Web Dev Bootcamp TIL Day-19(Machine Learning Start)

TIL

Web Dev Bootcamp TIL Day-19(Machine Learning Start)

frannyk 2022. 5. 13. 08:57

Websites for collaboration and pulling data

Kaggle: an online community of data scientists and machine learning practitioners.
Collaboratory: Google's jupyter notebook

Regression vs. Classification

regression involves predicting data patterns with model ----> each data input(x) will be assigned a float value(y) based on the model we have implemented
classification entails the practice of assigning a class to each input
- Binary classification & Multi-label classification
- ex) P/F, Grade Schema, Age Range

Supervised Learning vs.

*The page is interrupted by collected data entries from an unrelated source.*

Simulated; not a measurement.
{"formula": "La2O2Se", "space_group": "P-3m1", "property": "point defect", "of": {"defect": "Mg on La's site"}, "method": {"name": "r²SCAN supercell at one k-point, searched from several starting structures in PBEsol, corrected for its size, and set against HSE06's band edges", "program": "VASP 6.6.1, with our DFT code for the band edges and the permittivity, and pydefect 0.10.1 for the correction", "known_error": "Twenty-four acceptors' levels were 0.26 eV from measured ones on average, and mostly too deep, and localised holes were up to 0.8 eV too deep; formation energies were 0.5 eV off for Schottky and Frenkel pairs, nearly all in halides, and a like calculation of neutral oxygen vacancies was 0.8 eV off."}, "notes": ["Charges from +1 to −1 were calculated, in a supercell of 50 atoms whose images lie 10.1 Å apart. There, at one mean-value k-point, away from Γ, VASP relaxed nine defect structures with PBEsol, and then, with r²SCAN, the best at each charge that the defect held. A relaxation stops, often at its first step in the second functional, once it is predicted to gain under 4 meV more in the first or 8 meV in the second, and that gain is counted. One that runs out of steps may have up to 50 meV left. The size correction (after Kumagai and Oba) uses a static permittivity of 15.7 to 16.2 by axis.", "The remaining notes are on the crystal's structure and ground state.", "The gap in r²SCAN is typically 20 to 30% too narrow, by our tests."], "caution": "Some of these results are doubtful; see the notes after them.", "values": {"host_band_gap_eV": 3.38, "stable_charges": [0, -1], "further_charges_may_be_stable": true, "transition_levels": [{"charges": "0/-1", "above_valence_band_eV": 0.56, "below_conduction_band_eV": 2.82}], "formation_energy_with_fermi_level_at_valence_band_top_eV": {"0": 2.74, "-1": 3.3}, "formation_energy_with_fermi_level_in_mid_gap_eV": 1.61, "growth_for_these_energies": {"favours_the_defect": "most", "chemical_potentials_from_elements_at_0_K_eV": {"Mg": -2.89, "La": -5.21}, "in_equilibrium_with": ["solid MgO from the Materials Project", "solid La₄O₄Se₃ from the Materials Project"]}, "unpaired_electrons": {"0": 1, "-1": 0}, "capture_of_a_carrier": {"charge_before": 0, "captures": "electron", "zero_phonon_line_eV": 2.82, "relaxation_energy_eV": 0.45, "mean_phonon_energy_meV": 30, "huang_rhys_factor": 15.3, "classical_barrier_to_nonradiative_capture_eV": 3.09, "emission_peak_if_radiative_eV": 2.37, "emission_width_at_300_K_eV": 0.38}}, "structure": {"cell": {"a": 4.093, "c": 7.172}, "sites": [["La", "2d", "1/3", "2/3", 0.2885], ["O", "2d", "1/3", "2/3", 0.6236], ["Se", "1a", 0, 0, 0]], "relaxed_in": "r²SCAN", "starting_structure": "a measured one from the Crystallography Open Database"}, "ground_state": {"method": "r²SCAN", "program": "our DFT code", "energy_above_hull_meV_per_atom": 0, "magnetic_order": "none"}, "notes_on_the_results": {"notes": ["Aligned by the mean electrostatic potential, HSE06's valence-band top lies 0.31 eV below r²SCAN's, and its conduction-band bottom 0.30 eV above r²SCAN's, whose gap is 2.77 eV with the supercell's settings. Unless it is said below, a deep level stays put while those edges move, so its depth changes by that edge's shift.", "At the level (0/−1) the hole is localised on a pair of Se that were 4.06 Å apart, though it is at the point of spreading. Its energy is taken from the orbital that it empties, in the distorted cell with that orbital filled, since r²SCAN would spread it out, and moves with the valence-band top from r²SCAN to HSE06. It isn't known whether the defect can turn positive, since no starting structure put a second hole into the first one's distortion.", "At a charge of −1, it has 4 O at 2.06 to 2.23 Å, where La had 4 O at 2.40 to 2.45 Å and 3 Se at 3.14 Å (of which 3 Se are now 3.46 Å away), and lies 0.4 Å off the site. At a charge of 0 the defect has the localised hole. It is shared by two Se, which close from 4.06 to 3.83 Å and hold 36% and 31% of its orbital.", "At a charge of 0 the defect can capture an electron from the conduction-band bottom, which frees 2.82 eV. The atoms then move, by 2.7 amu^½ Å in mass-weighted distance, and give 0.45 eV to phonons, so the emission peaks at 2.37 eV. Of that relaxation, 0.21 eV is the correction for the cell's size, mostly for the ions' polarisation beyond it. The motion and its forces are only those within the cell. By the forces that set off that motion, the phonons' mean energy is 30 meV, and so the Huang–Rhys factor is 15. That makes the band 0.27 eV wide at half its height in the cold, and 0.38 eV at 300 K. The two states' parabolas cross 3.1 eV up, which is the classical barrier to capture without light. Any error in HSE06's gap passes into these energies. Stiff modes rule the phonons' mean energy, so the Huang–Rhys factor is a lower bound. In our tests in GaN, this method's emission peaks were 0.15 to 0.9 eV too low.", "Much of the conduction-band bottom lies on La, whose 4f levels r²SCAN misplaces, so the defect's levels are less sure than usual. Not every starting structure settled in the search for a distortion that traps a hole at a charge of −1, so a lower state at a charge of 0 may have been missed.", "These further numbers aren't settled. A state at a charge of +1 isn't counted, since this method can't put a further, loosely held hole on the same footing as the trapped first one. If it is counted, then by r²SCAN's own states, at +1, 0 and −1, without the trapped one, (+1/−1) lies 0.13 eV above the valence-band top. A carrier in a wide orbital is counted from its band edge there, and moves with it from r²SCAN to HSE06. The energy of so spread a hole depends on the cell. At its one k-point, the perfect crystal's highest filled level lies 0.18 eV below the valence-band top.", "O₂ is taken as no richer than at 1000 K and 1 bar, and all else is at 0 K. With the Fermi level less than 0.08 eV below the conduction-band bottom its energy is below zero, so it would form until it had pushed the Fermi level back.", "Only the nearest neighbours are listed, so longer bonds may be left out. HSE06 often makes so wide a gap too narrow, by a few tenths of an eV or, in the widest, by over 2 eV, so levels may lie further from one edge or both than is given, and one just inside the true gap may be missed. The edges' error also passes into the formation energies of charged states, and of those with a shallow or localised carrier."]}, "run_times": {"this_property": ["Our DFT code, r²SCAN single point (5 atoms, 144 k-points): 4 s on 4 vCPUs (Intel Xeon 6975P-C).", "Our DFT code, HSE06 single point (5 atoms, 144 k-points): 18 s on 16 vCPUs (AMD EPYC).", "Our DFT code, r²SCAN single point with band energies (5 atoms, 196 k-points, bands at 4 k-points): 6 s on 4 vCPUs (Intel Xeon Platinum 8375C).", "Our DFT code, r²SCAN DFPT Γ-point phonons, permittivity and Born charges with their ground state (5 atoms, 196 k-points, further k-points of its own for the field's response): 12 s on 16 vCPUs (AMD EPYC).", "pydefect, finite-size charge corrections, 18 runs: 2 to 4 s each on 4 vCPUs, summing to 43 s.", "Its runs, timed or not, include those on the perfect crystal, and any on an element, but not those behind its hull of competing phases."]}}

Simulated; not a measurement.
{"formula": "Fe2As2O7·2H2O", "space_group": "P2_1/c", "property": "electric field gradients and quadrupole couplings", "method": {"name": "r²SCAN+U (U = 2.5 eV on Fe)", "program": "dft", "known_error": "In our tests on 74 crystals, none a known magnet or with a U, 83 quadrupole couplings lay typically 10% from the measured ones, but small ones can be far off, and in four salts with nearly degenerate d orbitals Fe's Mössbauer splittings were mostly 1.6 to 3 times too large."}, "notes": ["The gradients are for atoms at rest. Vzz is the tensor's principal value of largest size. A coupling is the size of eQVzz/h, for the isotope's tabulated quadrupole moment Q (Stone, IAEA, INDC(NDS)-0833, 2021). A site's number counts its element's sites in the structure's order.", "The gradients are those of the magnetic state, whose order, uneven filling of the orbitals or slight distortion can give a site a gradient or an asymmetry that the structure's symmetry forbids. Where it makes a site's atoms differ, the largest is given. An NQR line leaves out the hyperfine field of that order, which would split it.", "Our tests had no ²H. Where water or a CH₃, NH₃ or NH₄ group turns, a measured coupling is an average, and can be far smaller.", "The remaining notes are on the crystal's structure and ground state.", "In our tests on oxides, the gap in r²SCAN with a U missed measured ones by 0.5 eV on average, and was about as often too wide as too narrow.", "r²SCAN+U can choose the wrong magnetic order, or give one to a crystal that really has none."], "caution": "Some of these results are doubtful; see the notes after them.", "structure": {"cell": {"a": 6.665, "b": 14.438, "c": 9.544, "beta": 127.51}, "sites": [["Fe", "4e", 0.1777, 0.1135, 0.416], ["Fe", "4e", 0.3029, 0.7462, 0.8508], ["H", "4e", 0.0339, 0.5519, 0.703], ["H", "4e", 0.1374, 0.0278, 0.7415], ["H", "4e", 0.3775, 0.6046, 0.5396], ["H", "4e", 0.444, 0.1769, 0.8185], ["As", "4e", 0.1331, 0.185, 0.0672], ["As", "4e", 0.3847, 0.5814, 0.1473], ["O", "4e", 0.0276, 0.4996, 0.2654], ["O", "4e", 0.0419, 0.2003, 0.1957], ["O", "4e", 0.0996, 0.6564, 0.6411], ["O", "4e", 0.1872, 0.6499, 0.1538], ["O", "4e", 0.3007, 0.0292, 0.6253], ["O", "4e", 0.318, 0.0834, 0.1425], ["O", "4e", 0.3301, 0.2288, 0.6019], ["O", "4e", 0.4464, 0.6254, 0.0143], ["O", "4e", 0.4875, 0.6558, 0.5623]], "relaxed_in": "r²SCAN+U (U = 2.5 eV on Fe)", "starting_structure": "a measured one from the Crystallography Open Database"}, "values": {"sites": {"Fe1": {"Vzz_1e21_V_per_m2": 17.3, "asymmetry": 0.15}, "Fe2": {"Vzz_1e21_V_per_m2": 18.0, "asymmetry": 0.14}, "H1": {"Vzz_1e21_V_per_m2": 3.34, "asymmetry": 0.12, "isotope": "2H", "quadrupole_coupling_size_MHz": 0.231, "highest_NQR_line_MHz": 0.18}, "H2": {"Vzz_1e21_V_per_m2": 3.76, "asymmetry": 0.12, "isotope": "2H", "quadrupole_coupling_size_MHz": 0.26, "highest_NQR_line_MHz": 0.203}, "H3": {"Vzz_1e21_V_per_m2": 4.14, "asymmetry": 0.1, "isotope": "2H", "quadrupole_coupling_size_MHz": 0.286, "highest_NQR_line_MHz": 0.221}, "H4": {"Vzz_1e21_V_per_m2": 3.42, "asymmetry": 0.13, "isotope": "2H", "quadrupole_coupling_size_MHz": 0.237, "highest_NQR_line_MHz": 0.185}, "As1": {"Vzz_1e21_V_per_m2": 12.2, "asymmetry": 0.28, "Vzz_axis": "towards a neighbouring O", "isotope": "75As", "quadrupole_coupling_size_MHz": 92.0, "highest_NQR_line_MHz": 46.6}, "As2": {"Vzz_1e21_V_per_m2": 11.9, "asymmetry": 0.31, "Vzz_axis": "towards a neighbouring O", "isotope": "75As", "quadrupole_coupling_size_MHz": 89.2, "highest_NQR_line_MHz": 45.3}, "O1": {"Vzz_1e21_V_per_m2": -13.8, "asymmetry": 0.72, "isotope": "17O", "quadrupole_coupling_size_MHz": 8.53, "highest_NQR_line_MHz": 2.36}, "O2": {"Vzz_1e21_V_per_m2": 13.6, "asymmetry": 0.41, "isotope": "17O", "quadrupole_coupling_size_MHz": 8.42, "highest_NQR_line_MHz": 2.45}, "O3": {"Vzz_1e21_V_per_m2": 13.9, "asymmetry": 0.24, "isotope": "17O", "quadrupole_coupling_size_MHz": 8.63, "highest_NQR_line_MHz": 2.56}, "O4": {"Vzz_1e21_V_per_m2": 13.1, "asymmetry": 0.31, "isotope": "17O", "quadrupole_coupling_size_MHz": 8.1, "highest_NQR_line_MHz": 2.39}, "O5": {"Vzz_1e21_V_per_m2": 13.7, "asymmetry": 0.28, "isotope": "17O", "quadrupole_coupling_size_MHz": 8.51, "highest_NQR_line_MHz": 2.51}, "O6": {"Vzz_1e21_V_per_m2": 13.3, "asymmetry": 0.83, "isotope": "17O", "quadrupole_coupling_size_MHz": 8.21, "highest_NQR_line_MHz": 2.23}, "O7": {"Vzz_1e21_V_per_m2": 13.1, "asymmetry": 0.17, "isotope": "17O", "quadrupole_coupling_size_MHz": 8.08, "highest_NQR_line_MHz": 2.41}, "O8": {"Vzz_1e21_V_per_m2": 13.1, "asymmetry": 0.3, "isotope": "17O", "quadrupole_coupling_size_MHz": 8.09, "highest_NQR_line_MHz": 2.38}, "O9": {"Vzz_1e21_V_per_m2": -14.5, "asymmetry": 0.73, "isotope": "17O", "quadrupole_coupling_size_MHz": 8.96, "highest_NQR_line_MHz": 2.48}}}, "ground_state": {"method": "r²SCAN+U", "program": "dft", "energy_above_hull_meV_per_atom": 13, "magnetic_order": "antiferromagnetic"}, "notes_on_the_results": {"notes": ["By Löwdin's projections, As1's p orbital along the axis of Vzz holds 0.66 electrons, and the two across it 0.66 each on average; As2's p orbital along the axis of Vzz holds 0.67 electrons, and the two across it 0.66 each on average. These counts move charge from anions to cations, so they compare only between sites with like neighbours, and to about 0.03 electron. In our tests an imbalance of under 0.2 electron followed the gradient poorly.", "Where the asymmetry is near 1, Vzz's sign and axis say little.", "The remaining notes are on the crystal's structure and ground state.", "The electrons with a U may settle in several states, and this is the lowest that a search found in this cell."]}, "run_times": {"this_property": ["r²SCAN+U single point with electric field gradients (136 atoms, 32 k-points, spin-polarised): 5.6 min on 32 vCPUs (Intel Xeon).", "r²SCAN+U single point (136 atoms, 32 k-points, spin-polarised): 6.5 min on 32 vCPUs (Intel Xeon).", "Together these used 6.5 vCPU-hours."]}}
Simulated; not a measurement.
{"fragment": "HCl", "formula": "HCl", "face": "Rh(211)", "about": "Part of a network of reactions for the thermal atomic layer deposition of Rh on itself. The slab was cut from the crystal at rev-vdW-DF2's lattice (a = 3.811 Å), and is 8.4 Å thick, with its lowest 50% of atoms held. It has (111) terraces three atoms wide, between (100) steps. In rev-vdW-DF2's tests of this slab with Cl, CO and an adatom, a finer k-mesh than the energies' moved an energy of adsorption by up to 0.02 eV (1.3%), a wider cell (where the site was the same) by 0.006 eV (0.4%), and more held layers by 0.03 eV (1.7%), where the percentages are of those energies' mean size. The clean slab has no moment in rev-vdW-DF2, but r²SCAN+rVV10 has a magnetic state that is 2 meV an atom lower, which isn't used.", "method": "Plane-wave PAW DFT. rev-vdW-DF2 made the structures and vibrations, from starts that learned potentials proposed, and r²SCAN+rVV10, optB88-vdW and RPBE are single points on those structures. optB88-vdW is close kin to rev-vdW-DF2, so their agreement shows little, and RPBE has no dispersion, so it binds large fragments too weakly. A star marks what is adsorbed. Each fragment is alone in its cell on a clean face, where a film that grows is crowded and rough. Energies are electronic, with no zero-point energy unless they say so. The slab is Rh72, with its lowest 36 atoms held, in a cell of 1.07 nm² by 25 Å, with a dipole correction. Its k-mesh is 2×2 shifted for structures and 3×3 for energies, which are extrapolated from a Gaussian smearing of 0.2 eV. Each energy had a search for lower electronic states. rev-vdW-DF2's also tested for a magnet, and the other methods have spin only where it found one. Free molecules and solids were relaxed in rev-vdW-DF2 too, in cells and meshes of their own, and each method has one cutoff for them and the slab. Atoms count as bonded within 1.22 times the sum of their covalent radii plus 0.1 Å, and hollows of different stacking aren't told apart.", "search": "The learned potential PET-MAD relaxed 32 starts, which were made by docking it at random sites. It then tried 16 changes to the lowest. Another learned potential relaxed 48 more starts. DFT relaxed 4 of the proposed structures.", "known_errors": ["Against 9 binding energies of H, O and small molecules on Ru, Rh and Ir, derived from measurements, the mean absolute error was 0.33 eV (29% of the mean size) in rev-vdW-DF2, 0.49 (43%) in r²SCAN+rVV10, 0.33 (29%) in optB88-vdW and 0.29 (25%) in RPBE. In rev-vdW-DF2, all of them were too strong. RPBE's error is mostly that of NH₃ and two alkanes, which it binds too weakly or not at all. In rev-vdW-DF2, 7 differences between them of over 0.2 eV (0.61 on average) were 25% off, and 100% had the right sign. So rev-vdW-DF2 missed our pass mark (0.2 eV and 25%, with differences under 50% off and 85% right in sign). Trends between faces are barely tested. No measured case had a halogen, a precursor or a large ligand, or was on Mo or a compound.", "A random 75 early fragments were searched again, about three times as hard and from another seed. In rev-vdW-DF2 that found a state over 0.1 eV lower (3% of a mean formation energy) in 6 of them, by at most 0.8 eV. The larger ones among them had had about 50 to 65 starts on PET-MAD, where later ones have 112."], "first_starts_that_became_something_else_on_PET-MAD": {"Cl* + H*": 30}, "outcome": "No minimum was found in which it stays whole. In rev-vdW-DF2 the lowest of its starts relaxed to Cl* + H*.", "run_times": ["a search for a fragment's poses with the learned potential PET-MAD (74 atoms): 260 s on 16 vCPUs (Intel Xeon).", "relaxations with a learned potential, and not DFT (74 atoms): 5 s on one shared H100.", "rev-vdW-DF2 relaxation of a slab, 5 runs (72 to 74 atoms): 34 to 567 s each on 16 vCPUs (AMD EPYC, Intel Xeon).", "rev-vdW-DF2 single point on a slab, with a search for lower electronic states, 2 runs (72 atoms): 25 to 363 s each on 16 vCPUs (AMD EPYC).", "r²SCAN+rVV10 single point on a slab, with a search for lower electronic states (72 atoms): 122 s on 16 vCPUs (AMD EPYC).", "optB88-vdW single point on a slab, with a search for lower electronic states (72 atoms): 38 s on 16 vCPUs (AMD EPYC).", "RPBE single point on a slab, with a search for lower electronic states (72 atoms): 29 s on 16 vCPUs (AMD EPYC)."]}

Unsupervised Learning

supervised learning involves annotating or labeling input data so that the our model predicts the annotation
unsupervised learning involves sorting a clustered set of input data w/ out annotations

Reinforcement Learning

agent: who
enviornment: where(rules and settings of a game)
state: current state/status(certain position)
action
reward

Data Splitting

it is convention to split data into the a certain ratio ----> 4(training set): 1(test set)

Packages we will use

from tensorflow.keras.models import Sequential
from tensorflow.keras.layers import Dense
from tensorflow.keras.optimizers import Adam, SGD
import numpy as np
import pandas as pd
import matplotlib.pyplot as plt
import seaborn as sns
from sklearn.model_selection import train_test_split

Basic model template

parameters:
- weight & bias: slope and intercept of learning function
- loss function: calculates the difference between actual outputs and predicted outputs
- optimizer: updates the model in response to the output of the loss function - assists in minimizing loss function
- learning rate: tuning parameter in an optimization algorithm that determines the step size at each iteration while moving toward a minimum of a loss function
- epochs: iterations of entire training dataset the machine learning algorithm has completed

small learning rate may not reach global minimum loss

Machine Learning Models

Support Vector Machine(SVM)
- creates a division whose vector / margin is equidistant from opposing classes
- new features will result in additional dimenstions ----> division will be multidimensional as well
k-Nearest Neighbors(KNN)
- identifies new object's class based on its proximity to other objects
Random Forest Trees
- runs object through multiple decision trees then outputs a result based on majority voting

Preprocessing Data

normalizing data
- ex) scaling x_data to z scores ----> x - u / s
standardizing data
- ex) zero-centering data